Stage Two: Request for Proposal

Eighteen nature-based tourism new business opportunities were released by the Department for Environment and Water in October 2017. Expressions of Interest for these opportunities closed on 31 January 2018 and the process has moved to Stage two.

If you are interested in keeping informed about future opportunities, please register your interest.

Accessible accommodation hub on the Eyre Peninsula

Lincoln National Park

Expand established accommodation facilities to create a scenic and secluded accommodation precinct close to Port Lincoln.


  • Provide accommodation at Donington Cottage.
  • Operate the existing September Beach Campground.
  • Expand the range of accommodation options on the Donington Peninsula through the modification of Donington Cottage or the establishment of additional small scale accommodation, such as cabins.

Site objectives

  • Protect and conserve the natural, cultural and scenic values of the park.
  • Enhance the use, enjoyment and appreciation of the park.
  • Provide jobs and opportunities for local businesses.

Site description

Regional attractions

Lincoln National Park is one of the Eyre Peninsula’s premier attractions.

The Eyre Peninsula comprises stunning landscapes and offers a host of one-of-a-kind experiences. Its 2,300 km of coastline provides some of the best seafood and unique aquatic experiences in the world. Further inland, you’ll find a land of ancient geological formations, expansive salt lakes, and an abundance of native wildlife.

The Eyre Peninsula is serviced by three airports offering daily flights to and from Adelaide in Port Lincoln, Ceduna and Whyalla. Driving from Adelaide to Port Lincoln takes about seven hours.

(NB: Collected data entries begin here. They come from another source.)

A fitted model's guesses (not simulated directly):

Calculations on cubic F6 Fr2 Gd1 Na1 (space group Fm-3m) with ML-hybrid DFT (HSE06) yield an estimated band gap of 8.54 eV.
With ML-hybrid DFT (HSE06), we obtain for rhombohedral Ba1 Lu1 O3 (space group R-3) an estimated band gap of 3.66 eV.
Calculations on monoclinic Br6 Cs2 Nb1 (space group P2_1/c) with ML-hybrid DFT (HSE06) yield an estimated band gap of 1.33 eV.
With ML-G0W0 from HSE06 with spin-orbit coupling, we obtain for orthorhombic La2 O3 (space group Pbcn) an estimated band gap of 5.98 eV.
With ML-hybrid DFT (HSE06), we obtain for CuMg3AlS5 (space group P1) an estimated band gap of 3.53 eV.
Calculations on BaTiTe6As2Pb (space group P-1) with ML-hybrid DFT (HSE06) yield an estimated band gap of 0.95 eV.
With ML-hybrid DFT (HSE06), we obtain for RbSr3La6TaO15 (space group Pm-3m) an estimated band gap of 4.19 eV.
With ML-hybrid DFT (HSE06), we obtain for trigonal Bi2 K9 S22 U3 Zr6 (space group P3m1) an estimated band gap of 0.57 eV.
With ML-GW (G0W0 from HSE06), we obtain for rhombohedral ordered Sn0.75Ge0.25Te (space group R3m) an estimated band gap of 0.40 eV.
Calculations on Ga13BiN7P7 (space group R3) with ML-hybrid DFT (HSE06) yield an estimated band gap of 0.47 eV.
Calculations on trigonal Cr2 O9 Rh4 (space group P-3c1) with ML-hybrid DFT (HSE06) yield an estimated band gap of 2.81 eV.
With an ML model of an optimally tuned hybrid with spin-orbit coupling, we obtain for orthorhombic Be1 Cr1 Cs1 Se3 (space group Cmcm) an estimated band gap of 1.91 eV.
With ML-DD-RSH-CAM with spin-orbit coupling, we obtain for monoclinic Cs2 F6 Ge1 (space group Cc) an estimated band gap of 11.26 eV.
Calculations on Zn3Cd6Pd2Pt13 (space group P-1) with ML-hybrid DFT (HSE06) yield an estimated band gap of 0.00 eV.
Calculations on monoclinic As1 Gd1 O3 (space group P2_1/c) with ML-hybrid DFT (HSE06) yield an estimated band gap of 4.77 eV.
With ML-hybrid DFT (HSE06), we obtain for rhombohedral Al3 B8 Bi3 O24 Rh1 Y1 (space group R-3) an estimated band gap of 4.49 eV.
Calculations on trigonal Bi4 K1 Ni4 Sc5 Te2 (space group P3m1) with ML-hybrid DFT (HSE06) yield an estimated band gap of 0.00 eV.
Calculations on triclinic C26H28CoF6O8 (space group P-1) with ML-hybrid DFT (HSE06) yield an estimated band gap of 3.85 eV.
Calculations on SbPF6 (space group R-3m) with an ML model of an optimally tuned hybrid with spin-orbit coupling yield an estimated band gap of 7.03 eV.
Calculations on Zr2GeO6 (space group P2/c) with ML-hybrid DFT (HSE06) yield an estimated band gap of 5.54 eV.
With ML-hybrid DFT (HSE06), we obtain for triclinic C3H4AgN9O3 (space group P-1) an estimated band gap of 3.48 eV.
Calculations on cubic Al5 Cu1 S8 (space group F-43m) with ML-hybrid DFT (HSE06) yield an estimated band gap of 2.44 eV.
With ML-hybrid DFT (HSE06), we obtain for orthorhombic O9 Sr2 V3 (space group Amm2) an estimated band gap of 2.93 eV.
With ML-hybrid DFT (HSE06), we obtain for trigonal As6 Au9 Ba2 La2 Pt1 (space group P3m1) an estimated band gap of 0.00 eV.
With ML-hybrid DFT (HSE06), we obtain for rhombohedral Cr1 H4 Mn3 O12 S3 Se1 (space group R3) an estimated band gap of 3.96 eV.
Calculations on monoclinic In2 La2 Ni6 Sc9 (space group C2/m) with ML-hybrid DFT (HSE06) yield an estimated band gap of 0.00 eV.
With ML-hybrid DFT (HSE06), we obtain for rhombohedral Cr2 Mn1 Si1 Te6 (space group R3) an estimated band gap of 0.00 eV.
With ML-hybrid DFT (HSE06), we obtain for rhombohedral Ba1 Ce1 N2 (space group R-3m) an estimated band gap of 1.48 eV.
Calculations on orthorhombic As4 Mg3 Ni4 (space group Immm) with ML-hybrid DFT (HSE06) yield an estimated band gap of 0.00 eV.
Calculations on hexagonal Ca1 Hf1 N2 (space group P-6m2) with ML-hybrid DFT (HSE06) yield an estimated band gap of 1.39 eV.
Calculations on monoclinic Al1 O4 Ta1 (space group C2/m) with ML-GW (G0W0 from r2SCAN) yield an estimated band gap of 6.67 eV.
Calculations on orthorhombic Ba1 Pb4 S5 (space group Immm) with ML-hybrid DFT (HSE06) yield an estimated band gap of 1.63 eV.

The Eyre Peninsula is one of the fastest growing tourism regions in South Australia. Tourism from the region contributes $300 million to the regional economy (approximately 7.2% of GDP) and directly employs 1,530 people (5.3% of regional employment).

Local highlights

The entrance to Lincoln National Park is just 12 km from Port Lincoln. The park boasts some of the most scenic coastline in South Australia and attracts approximately 70,000 visitors each year.

Major attractions include a vast sand dune system, rugged offshore islands and secluded white sandy beaches. There are outdoor activities galore, including bushwalking, birdwatching, photography, fishing, swimming, four-wheel-driving, and bush camping.

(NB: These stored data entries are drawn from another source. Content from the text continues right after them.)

crystal & space group & system & method & remark & result \\
\hline
a-Ge$_{67}$Se$_{18}$S$_{11}$Si$_4$ & - & - & ML-HSE06 hybrid DFT & a learned potential made the glass & estimated bandgap without tail states 1.6 eV \\
In$_2$S$_5$ homobilayer & - & - & ML-r2SCAN+rVV10 & this method failed a lab check & work of adhesion 0.38 J m-2 \\
beryllium telluride (110) covered by ScPt & - & - & ML-r2SCAN meta-GGA & - & interfacial energy 0.1 J m-2 \\
orthorhombic AgZnGaTe$_3$ & C222$_1$ & temp. 300 K & ML-r2SCAN meta-GGA & - & k$_L$ (no isotope scattering) 2.7 W m-1 K-1 \\
Cs3SrBr5 & Pnma & - & ML-r2SCAN+rVV10 & - & heat of formation -2.2 eV atom⁻¹ \\
orthorhombic Ca$_2$Ge$_2$Bi & Cmmm & - & ML-r2SCAN+rVV10 & - & estimated band gap E$_g$ 0.0 eV \\
tetragonal MnCoSi$_4$ & I4$_1$/acd & - & ML-r2SCAN meta-GGA & - & α$_V$/3 at 300 K 8 ×10⁻⁶ K⁻¹ \\
Au with N in solid solution (550 K) & - & - & ML-r2SCAN meta-GGA & - & grain-boundary segregation free energy ΔG$_{seg}$ -0.3 eV \\
tetragonal cadmium germanium arsenide (100) deposited on rhombohedral magnesium titanate (01$\bar{1}$2) & - & - & ML-r2SCAN+rVV10 with HSE06 band edges & - & valence band lineup (CdGeAs$_2$ measured from MgTiO$_3$) 3.6 eV \\
LaScO3/Ba0.5Sr0.5TiO3 on KTaO3(001) & - & - & an ML model of a dielectric-dependent hybrid+SOC & this method failed a lab check & conduction band lineup (Ba$_{0.5}$Sr$_{0.5}$TiO$_3$ measured from LaScO$_3$) -2.7 eV \\
Zn0.3125Cd0.6875Se/Zn0.5Mg0.5Se0.4375Te0.5625 on InP(001) & - & - & ML-HSE06+SOC & this method failed a lab check & conduction band lineup (Zn$_{0.5}$Mg$_{0.5}$Se$_{0.4375}$Te$_{0.5625}$ measured from Zn$_{0.3125}$Cd$_{0.6875}$Se) 1.1 eV \\
monoclinic TiO$_3$ & P2$_1$/m & interstitial hydrogen & an ML model of the study of a defect (r2SCAN+rVV10, against HSE06's band edges) & further charges may be stable & defect formation energy (DFE) with E$_F$ at the center of the band gap, under defect-favoring growth conditions 0.3 eV \\
tetragonal NdMgSn & I4/mmm & paired Sn-on-Nd and Nd-on-Sn antisites, charge: 0 & ML-r2SCAN meta-GGA & - & ΔE for site exchange of a nearby atom pair 4.0 eV \\
hexagonal potassium bismuthide (0001) deposited on cubic lead sulfide (100) & - & - & ML-r2SCAN+rVV10 with HSE06 band edges & - & valence band lineup (K$_3$Bi measured from PbS) 0.8 eV \\
cubic sodium fluoride (100) with a cubic TiIr$_3$(100) overlayer & - & - & ML-r2SCAN+rVV10 & this method failed a lab check & interfacial work of separation 0.6 J m-2 \\
(010)-oriented orthorhombic Au$_3$Ge surface & Cmcm & - & ML-RPBE & - & DFT-RPBE adsorption energy E$_{ads}$ of H 0.3 eV \\
cubic ZrAuIn & F$\bar{4}$3m & - & ML-r2SCAN meta-GGA & - & heat of formation -0.6 eV atom⁻¹ \\
cobalt disilicide (111)/ML bismuth oxyiodide contact & - & - & ML-r2SCAN+rVV10 with HSE06 band edges & this method failed a lab check & φ$_{Bn}$ 0.1 eV \\
rhombohedral Ca$_4$SnBi$_4$ & R3m & - & ML-r2SCAN meta-GGA & - & Drude plasma energy ħΩ_p 1.2 eV \\
orthorhombic NaZnPO$_4$ (sodium zinc orthophosphate) & Pna2$_1$ & (010)-oriented surface, from the bulk band edges & ML-HSE06 hybrid DFT & - & ionisation energy 7.9 eV \\
amorphous Ge27Sb10Te51Se12 & - & - & ML-r2SCAN+rVV10 & a learned potential made the glass & E-modulus 21 GPa \\
silicon/a-Ho$_{0.6}$Hf$_{0.4}$O$_{1.7}$ interface & - & - & ML-r2SCAN with hybrid band edges & a learned potential made the glass; this method failed a lab check; 4f levels left out & conduction-edge offset (Ho$_{0.6}$Hf$_{0.4}$O$_{1.7}$ minus Si) 1.6 eV \\
(10$\bar{1}$2)-oriented hexagonal Ru$_3$Re surface & P6$_3$/mmc & - & an ML model of the study of adsorption in HSE06+D4 (starting from r2SCAN's structures) & - & OH adsorption energy (HSE06+D4) -1.1 eV \\
orthorhombic P$_2$W$_2$O$_{11}$ & Imm2 & - & ML-r2SCAN+U & - & heat of formation -2.2 eV atom⁻¹ \\
cubic Tl$_2$TcCl$_6$ & Fm$\bar{3}$m & - & ML-r2SCAN+rVV10 & - & heat of formation -1.2 eV atom⁻¹ \\
rhombohedral GeS$_2$ (germanium disulphide) & R$\bar{3}$m & (0001)-oriented surface & ML-r2SCAN+rVV10 & - & ionisation energy 6.6 eV \\
RhTe2 on 6H-SiC(000-1) & - & - & ML-r2SCAN meta-GGA & - & interfacial energy 1.1 J m-2 \\
silicon/a-Al$_{0.8}$Dy$_{0.2}$O$_{1.5}$ interface & - & - & ML-r2SCAN with hybrid band edges & a learned potential made the glass; this method failed a lab check; 4f levels left out & conduction-edge offset (Al$_{0.8}$Dy$_{0.2}$O$_{1.5}$ minus Si) 1.6 eV \\
aluminum(110)/ML hafnium diselenide contact & - & - & ML-r2SCAN+rVV10 & - & unrelaxed work of separation W$_{sep}$ 0.6 J m-2 \\
orthorhombic Rb$_2$CuTiO$_4$ & Ibam & - & ML-HSE06, on the structure from r2SCAN+U & - & ε$_∞$ 3.2 \\
cubic Ti$_3$Zn$_3$N & Fd$\bar{3}$m & - & ML-HSE06 hybrid DFT & - & estimated band gap E$_g$ 0.0 eV \\
a-Al$_{0.57}$Si$_{0.43}$O$_{1.31}$N$_{0.27}$ & - & - & ML-r2SCAN meta-GGA & a learned potential made the glass & energy of formation per atom -2.7 eV atom⁻¹ \\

Donington Cottage is situated in a beautiful coastal setting overlooking Spalding Cove. The cottage currently provides visitor accommodation and is operated by the Department of Environment, Water and Natural Resources. It has car parking, two bedrooms, a living room, kitchen and bathroom. It is connected to mains power and rainwater, and has a gas heater. There is an opportunity for a business to operate the cottage using the existing facilities or by adapting it to suit their preferred business model.

September Beach Campground is located nearby in a sheltered coastal setting. It is a popular campground with basic amenities for campers, including a toilet and 13 unpowered camp sites. Opportunities exist for Donington Beach which also has one unpowered site.

Future potential

The Donington Peninsula accommodation precinct offers a range of enticing new business opportunities for an astute investor. These include providing accommodation at Donington Cottage, capitalising on the existing September Beach Campground, and establishing small-scale accommodation options, such as cabins or glamping style eco-tents on new sites across the peninsula.

Future tourism development within Lincoln National Park will need to comply with the provisions outlined in the National Parks and Wildlife Act 1972 and the Lower Eyre Peninsula Development Plan.

As the park falls within a coastal conservation zone, any future developments must be compatible with the park’s coastal environment. Conserving the park’s coastal features and scenic qualities, providing appropriate public access, and ensuring that future developments are not subject to coastal hazards are priorities for this site.

The coastal conservation zone allows for the development of accommodation that it is:
• A minimum of 100 m from the mean high water mark.
• Not located on a coastal wetland, beach or dune.

Lincoln National Park and September Beach Campground are open to the public at all times. An inspection of Donington Cottage can be arranged for interested businesses.